Published: Mon, Jun 15th, 2015
The Media love reporting on salacious details of employment disputes before the Employment Relations Authority (ERA) and Employment Court, by trumpeting headlines like "Sacked worker who took worthless magazine gets $9,000". Many employers and employees, however, choose to avoid the glare of publicity by resolving employment disputes with settlement agreements.
Settlement agreements are confidential, keeping matters from the glare of publicity. Settlement agreements also often have a term preventing either party from speaking badly of each other, known as a non-disparagement provision. Several recent ERA decisions have examined the issue of breaches of these non-disparagement provisions in settlement agreements.

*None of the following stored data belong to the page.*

Calculated properties

Calculations on PtPd7 (Cmmm) (+1.5% uniaxial strain along [001]) with EAM (force field) yield an elastic strain energy of 0.982 meV atom⁻¹ and a uniaxial stress σ (positive in tension) of 1.422 GPa.

With PET-OMAD-S (machine-learned potential), we obtain for Pb4SnSTe4 (I4/mmm) (-1.6% uniaxial strain along [001]) an elastic strain energy of 3.210 meV atom⁻¹ and a uniaxial stress σ (positive in tension) of -2.109 GPa.

With DFT-r2SCAN, we obtain for Ti3Nb2V2N7 (R3m) (+1.5% biaxial strain in the (0001) plane) (remark: doubtful) an elastic strain energy of 6.045 meV atom⁻¹.

With DFT-PBEsol, we obtain for TiCuB (P-3m1) (+3% biaxial strain in the (0001) plane, other dimensions held) an elastic strain energy of 23.59 meV atom⁻¹ and a direction-averaged in-plane stress σip (positive for tension) of 10.55 GPa.

Calculations on InGa2AlAs4 (Pm) (+0.75% uniaxial strain along [100]) with DFT-PBEsol yield an elastic strain energy of 0.377 meV atom⁻¹ and a uniaxial stress σ (positive in tension) of 0.713 GPa.

With PET-OMat-S (machine-learned potential), we obtain for YbScRh2Te2 (P-4m2) (-0.5% biaxial strain in the (001) plane) an elastic strain energy of 0.617 meV atom⁻¹ and a direction-averaged in-plane stress σip (positive for tension) of -0.929 GPa.

Calculations on MgB4 (magnesium tetraboride) (Pnma) (+1.2% biaxial strain in the (100) plane) with SevenNet-0 (machine-learned potential) yield an elastic strain energy of 2.242 meV atom⁻¹ and a direction-averaged in-plane stress σip (positive for tension) of 3.429 GPa.

Calculations on Pt3Ir2Co5 (P3m1) (+2.25% biaxial strain in the (0001) plane, other dimensions held) with PET-OMat-S (machine-learned potential) yield an elastic strain energy of 22.27 meV atom⁻¹ and a direction-averaged in-plane stress σip (positive for tension) of 11.09 GPa.

With DFT-r2SCAN, we obtain for BaS (barium sulphide) (P63/mmc) (+6.75% shear strain between [0001] and [11-20]) an elastic strain energy of 11.24 meV atom⁻¹ and a tangential stress of 1.620 GPa.

With MACE-MPA-0 (machine-learned potential), we obtain for epsilon-cobalt (P4132) (-2.4% biaxial strain in the (001) plane) an elastic strain energy of 13.42 meV atom⁻¹ and a direction-averaged in-plane stress σip (positive for tension) of -8.330 GPa.

Calculations on B4P3As (P3m1) (+2.4% shear strain between [11-20] and [1-100]) with PET-OMat-S (machine-learned potential) yield an elastic strain energy of 3.215 meV atom⁻¹ and a tangential stress of 3.508 GPa.

Calculations on HfZn3Ga3 (R-3m) (-0.5% biaxial strain in the (0001) plane) with PET-MAD-S 1.6 (machine-learned potential) yield an elastic strain energy of 0.566 meV atom⁻¹ and a direction-averaged in-plane stress σip (positive for tension) of -1.036 GPa.

With PET-OMAD-S (machine-learned potential), we obtain for Ag3CuSe2 (R32) (-1.5% biaxial strain in the (11-20) plane, other dimensions held) an elastic strain energy of 4.918 meV atom⁻¹ and a direction-averaged in-plane stress σip (positive for tension) of -2.730 GPa.

Calculations on beta-mercuric sulfide (-3.6% uniaxial strain along [111]) with DFT (LDA) yield an elastic strain energy of 5.057 meV atom⁻¹ and a uniaxial stress σ (positive in tension) of -1.689 GPa.

Calculations on Ag4Mg5Tl (P4/mmm) (+4.5% biaxial strain in the (001) plane, other dimensions held) with DFT-r2SCAN (remark: doubtful) yield an elastic strain energy of 29.78 meV atom⁻¹.

Calculations on BaZrPd2Sb2 (P-3m1) (+1.5% biaxial strain in the (0001) plane) with MACE-MPA-0 (machine-learned potential) yield an elastic strain energy of 4.734 meV atom⁻¹ and a direction-averaged in-plane stress σip (positive for tension) of 1.962 GPa.

Calculations on Co4NiCu3 (R-3m) (+0.5% biaxial strain in the (10-10) plane) with PET-OMat-S (machine-learned potential) yield an elastic strain energy of 0.514 meV atom⁻¹ and a direction-averaged in-plane stress σip (positive for tension) of 1.463 GPa.

Calculations on SrPdCu4 (P-6m2) (+0.75% biaxial strain in the (0001) plane) with N12 yield an elastic strain energy of 0.699 meV atom⁻¹ and a direction-averaged in-plane stress σip (positive for tension) of 1.065 GPa.

Calculations on KAlSe2 (I4/mcm) (-2.4% biaxial strain in the (001) plane) with MACE-MPA-0 (machine-learned potential) yield an elastic strain energy of 5.576 meV atom⁻¹ and a direction-averaged in-plane stress σip (positive for tension) of -1.454 GPa.

Calculations on BaSrBi4O12 (C2/m) (+0.8% biaxial strain in the (001) plane) with DFT-r2SCAN yield an elastic strain energy of 0.489 meV atom⁻¹ and a direction-averaged in-plane stress σip (positive for tension) of 0.749 GPa.

Calculations on FeSbO4 (iron(III) antimonate) (I41md) (-1.2% biaxial strain in the (001) plane) with DFT-PBEsol yield an elastic strain energy of 2.925 meV atom⁻¹ and a direction-averaged in-plane stress σip (positive for tension) of -3.594 GPa.

Calculations on a sheet of Hf3TiS8 (-3% biaxial strain in its plane) with DFT-PBEsol yield an elastic strain energy of 21.50 meV atom⁻¹ and a mean in-plane stress (σxx + σyy)/2 (negative in compression) of -3.376 N/m.

Calculations on Ba2CuNi3P8 (P-4m2) (-1.2% uniaxial strain along [110]) with PET-MAD-S 1.6 (machine-learned potential) yield an elastic strain energy of 1.016 meV atom⁻¹ and a uniaxial stress σ (positive in tension) of -1.516 GPa.

With DFT-r2SCAN, we obtain for chalcopyrite AgInS2 (I-42d) (+1.5% biaxial strain in the (001) plane) an elastic strain energy of 1.377 meV atom⁻¹ and a direction-averaged in-plane stress σip (positive for tension) of 0.609 GPa.

With EAM (force field), we obtain for CoPt3Al12 (P4/mmm) (-2.25% biaxial strain in the (001) plane) an elastic strain energy of 8.307 meV atom⁻¹ and a direction-averaged in-plane stress σip (positive for tension) of -3.904 GPa.

Calculations on Ag7Ga2 (P-3m1) (+2% uniaxial strain along [0001], other dimensions held) with DFT-r2SCAN (remark: doubtful) yield an elastic strain energy of 2.799 meV atom⁻¹.

Calculations on SrIn2SnO6 (R-3) (+0.5% biaxial strain in the (0001) plane) with DFT-PBEsol yield an elastic strain energy of 0.583 meV atom⁻¹ and a direction-averaged in-plane stress σip (positive for tension) of 1.391 GPa.

Calculations on Sr5N2Se2 (C2/m) (+3% biaxial strain in the (001) plane, other dimensions held) with MACE-MPA-0 (machine-learned potential) yield an elastic strain energy of 15.38 meV atom⁻¹ and a direction-averaged in-plane stress σip (positive for tension) of 2.816 GPa.

With PET-MAD-S 1.6 (machine-learned potential), we obtain for BaOsGeO6 (P312) (+3.6% shear strain between [1-100] and [11-20]) an elastic strain energy of 1.933 meV atom⁻¹ and a tangential stress of 1.096 GPa.

With DFT-PBEsol, we obtain for Pd3Co (P63/mmc) (+1.5% biaxial strain in the (0001) plane, other dimensions held) an elastic strain energy of 8.498 meV atom⁻¹ and a direction-averaged in-plane stress σip (positive for tension) of 6.298 GPa.

Calculations on TiMo3 (R-3m) (+3% biaxial strain in the (11-20) plane) with SevenNet-0 (machine-learned potential) yield an elastic strain energy of 13.90 meV atom⁻¹ and a direction-averaged in-plane stress σip (positive for tension) of 4.761 GPa.

With GAM, we obtain for Zn2Hg2SSe3 (P3m1) (+1.6% biaxial strain in the (0001) plane) an elastic strain energy of 3.036 meV atom⁻¹ and a direction-averaged in-plane stress σip (positive for tension) of 1.196 GPa.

In Kea Petroleum Holdings Limited v McLeod  NZERA Wellington 113, a settlement agreement between the parties included a term that Ms McLeod would not "disparage or speak ill of the company...or its officers." However, Ms McLeod posted articles on Facebook, including allegations that Kea's Managing Director had made "false statements" and "disrespected shareholders by lying to them." Kea sought a financial penalty against Ms McLeod for breaching the settlement agreement. The ERA found that Ms McLeod's statements regarding the Managing Director were disparaging. The ERA also observed that Kea paid a "substantial sum of money" to Ms McLeod to resolve an employment relationship problem. In return she agreed not to pursue her personal grievance and not to disparage or speak ill of the company. The ERA found Ms McLeod breached the settlement agreement, and ordered her to pay a penalty of $2,000.
In Jacks Hardware and Timber Limited v Beentjes  NZERA Christchurch 29, the parties signed a settlement agreement with a non-disparagement provision. Mr Beentjes then sent text messages to a current employee calling the Director of Jacks Hardware a "sociopath", alleging the current employee was lying, calling another staff member a "sycophantic sociopath" and accused Jacks Hardware of hushing up his allegations. The ERA found the text messages breached the non-disparagement provision and were flagrant, deliberate and ongoing. The ERA imposed a penalty of $2,500 against Mr Beentjes.
Turner Hopkins acted for Simpro Software New Zealand Limited in the reported decision against David Nuttall  NZERA Auckland 64. The parties entered into a settlement agreement requiring Mr Nuttall to desist from publishing "any statement which would be construed as being degrading, defamatory, negative or disparaging against Simpro and its agents, officers, directors or personnel." Mr Nuttall published a comment on a Xero blog site that referred to Simpro software as "a pile of crap" and "a waste of space". Simpro sought an order from the ERA that Mr Nuttall comply with the non-disparagement provision. The ERA found Mr Nuttall in breach of the provision, and ordered he immediately comply. These cases are a clear warning to employees to take settlement agreements seriously, including the requirement not to speak ill of their former employers, and gives hope to employers wanting to enforce settlement agreements when their former employees do not comply.